Beginning March 17 with a lecture on Irish stereotypes and ending Thursday with a performance from an Irish-American modern rock band, the week provided some well-rounded programming, Robert Hedden, president of the Irish American Club, said.

"We're really excited about these events and proud to put them on," Hedden said.

James Mullin, president of the Irish Famine Curriculum Committee and Education Fund, lectured on anti-Irish racism and how the Irish as well as Africans and other ethnicities were made into racist stereotypes.

Hedden said that people of all backgrounds must unite to stop racism and prejudices.

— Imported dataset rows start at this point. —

Output of a DFT surrogate for materials that may not exist:

Crystal; Theory; Remark; Schottky barrier Φn [eV]
monolayer MoSi2N4 on Sb(0001); ML-r2SCAN+rVV10 with HSE06 band edges; this method failed a lab check; 0.6
monolayer PtTe2 on ZrSiTe; ML-r2SCAN+rVV10 with HSE06 band edges; this method failed a lab check; 0.9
Compound & Functional & Remark & Electron barrier [eV] \\
\hline
P-6m2 WN(0001) on P-3m1 ZrS2(0001) & ML-r2SCAN+rVV10 with HSE06 band edges & this method failed a lab check & 0.24 \\
P4/mmm NbRu(101) on P4/nmm BaHCl(001) & ML-r2SCAN+rVV10 with HSE06 band edges & this method failed a lab check & 1.29 \\
cubic V$_3$Sn(110)/cubic GaSb(110) stack & ML-r2SCAN+rVV10 with HSE06 band edges & this method failed a lab check & 0.47 \\
hexagonal Be(10$\bar{1}$1)/emplectite BiCuS$_2$(001) stack & ML-r2SCAN+rVV10 with HSE06 band edges & this method failed a lab check & 0.05 \\
Cmcm BaPd(111) on P63mc MgTe(10-10) & ML-r2SCAN+rVV10 with HSE06 band edges & this method failed a lab check & 1.07 \\
Fm-3m TiN(100) on P42/mnm SnO2(100) & ML-r2SCAN+rVV10 with HSE06 band edges & this method failed a lab check & -0.51 \\
L12 VRh$_3$(100)/tetragonal Ba$_2$ZrO$_4$(110) stack & ML-r2SCAN+rVV10 with HSE06 band edges & this method failed a lab check & 0.97 \\
P63/m Ti3Se4(10-10) on Pm-3m CsBr(110) & ML-r2SCAN+rVV10 with HSE06 band edges & this method failed a lab check & 1.50 \\
face-centered cubic Pt(100)/post-perovskite CaPtO$_3$(010) stack & ML-r2SCAN+rVV10 with HSE06 band edges & this method failed a lab check & 1.50 \\
orthorhombic Cu$_2$GeTe$_3$(010)/tetragonal PbF$_4$(001) stack & ML-r2SCAN+rVV10 with HSE06 band edges & this method failed a lab check & -0.01 \\
rhombohedral Pd$_{20}$Te$_7$(01$\bar{1}$2)/cubic BeS(110) stack & ML-r2SCAN+rVV10 with HSE06 band edges & this method failed a lab check & 1.87 \\
cubic ZrIr$_3$(100)/trigonal PtS$_2$(0001) stack & ML-r2SCAN+rVV10 with HSE06 band edges & this method failed a lab check & 0.62 \\
tetragonal ZrSiSe(001)/tetragonal PbTiO$_3$(100) stack & ML-r2SCAN+rVV10 with HSE06 band edges & this method failed a lab check & 1.88 \\
tetragonal Sn(110)/tetragonal SrO$_2$(001) stack & ML-r2SCAN+rVV10 with HSE06 band edges & this method failed a lab check & 3.09 \\
cubic PtAl(110)/rhombohedral InGaZnO$_4$(11$\bar{2}$0) stack & ML-r2SCAN+rVV10 with HSE06 band edges & this method failed a lab check & 0.06 \\
body-centered cubic Nb(110)/pyroxene-type BiGaO$_3$(001) stack & ML-r2SCAN+rVV10 with HSE06 band edges & this method failed a lab check & 0.60 \\
cubic LaMg(100)/rhombohedral KLaO$_2$(10$\bar{1}$4) stack & ML-r2SCAN+rVV10 with HSE06 band edges & this method failed a lab check & 0.81 \\
TiAl3-type NbGa$_3$(001)/tetragonal SnO$_2$(100) stack & ML-r2SCAN+rVV10 with HSE06 band edges & this method failed a lab check & -0.41 \\
hexagonal NiAs(10$\bar{1}$0)/wurtzite-stannite Cu$_2$HgSiSe$_4$(110) stack & ML-r2SCAN+rVV10 with HSE06 band edges & this method failed a lab check & 0.32 \\
hexagonal Co(0001)/cubic GaSb(110) stack & ML-r2SCAN+rVV10 with HSE06 band edges & this method failed a lab check & 0.30 \\
tetragonal MoB(001)/trigonal Te(10$\bar{1}$0) stack & ML-r2SCAN+rVV10 with HSE06 band edges & this method failed a lab check & 0.22 \\
cubic NiAl(110)/tetragonal Ba$_2$SnO$_4$(001) stack & ML-r2SCAN+rVV10 with HSE06 band edges & this method failed a lab check & 0.84 \\
rhombohedral Ni$_3$Se$_2$(10$\bar{1}$1)/hexagonal CdS(11$\bar{2}$0) stack & ML-r2SCAN+rVV10 with HSE06 band edges & this method failed a lab check & 0.38 \\
tetragonal TaTe$_4$(110)/cubic ZrO$_2$(111) stack & ML-r2SCAN+rVV10 with HSE06 band edges & this method failed a lab check & 1.46 \\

"It's not just certain ethnicities that are stereotype," he said, "but the Irish, too."

Mullin, a N.J. resident, helped develop guidelines for ways of teaching the Irish Famine, from which millions died of starvation or fled Ireland from 1845 to 1852.

The famine was a direct result of harsh British policies against Irish peoples, Mullin said.

The topic is pertinent to the Irish and also non-Irish, Mullin said, because it teaches of isolation, prejudice, discrimination, eviction, starvation and how "man's inhumanity to man" still make "countless thousands mourn."

The N.J. Commission on Holocaust Education approved Mullin's curriculum for secondary-education students, and the president lectures regularly on the subject.

During the guest lecture, participants were offered traditional Irish food and drink.

The Irish-American Club's second event was supposed to be held March 19, but will be rescheduled due to a publicizing error. The program also focused on the plight of the Irish, with a viewing of "Zombie," a music video of the alternative rock band The Cranberries.

The song was a mid-1990s hit, and the video depicts violence in Northern Ireland, specifically a car bombing which kills a boy.

The final event was a performance at the Rathskellar by Black 47, an Irish-American rock band formed in New York in 1990.

The group scored critical praise and gained a large following from its debut album, "Fires of Freedom," produced by Ric Ocasek, and its single, "Funky Ceili."

The performance, which was co-sponsored by the College Union Board, featured songs from the debut as well as the following albums, "Home of the Brave" and "Green Suede Shoes."

The group, which plans a tour of Ireland in November, is named after the worst year of the Irish Potato Famine, 1947.

Black 47 blends traditional Irish music with catchy pop-rock, and sings mostly about Irish political issues.

Also, as part of St. Patrick's Day, The Rat offered green beer and Irish drink specials.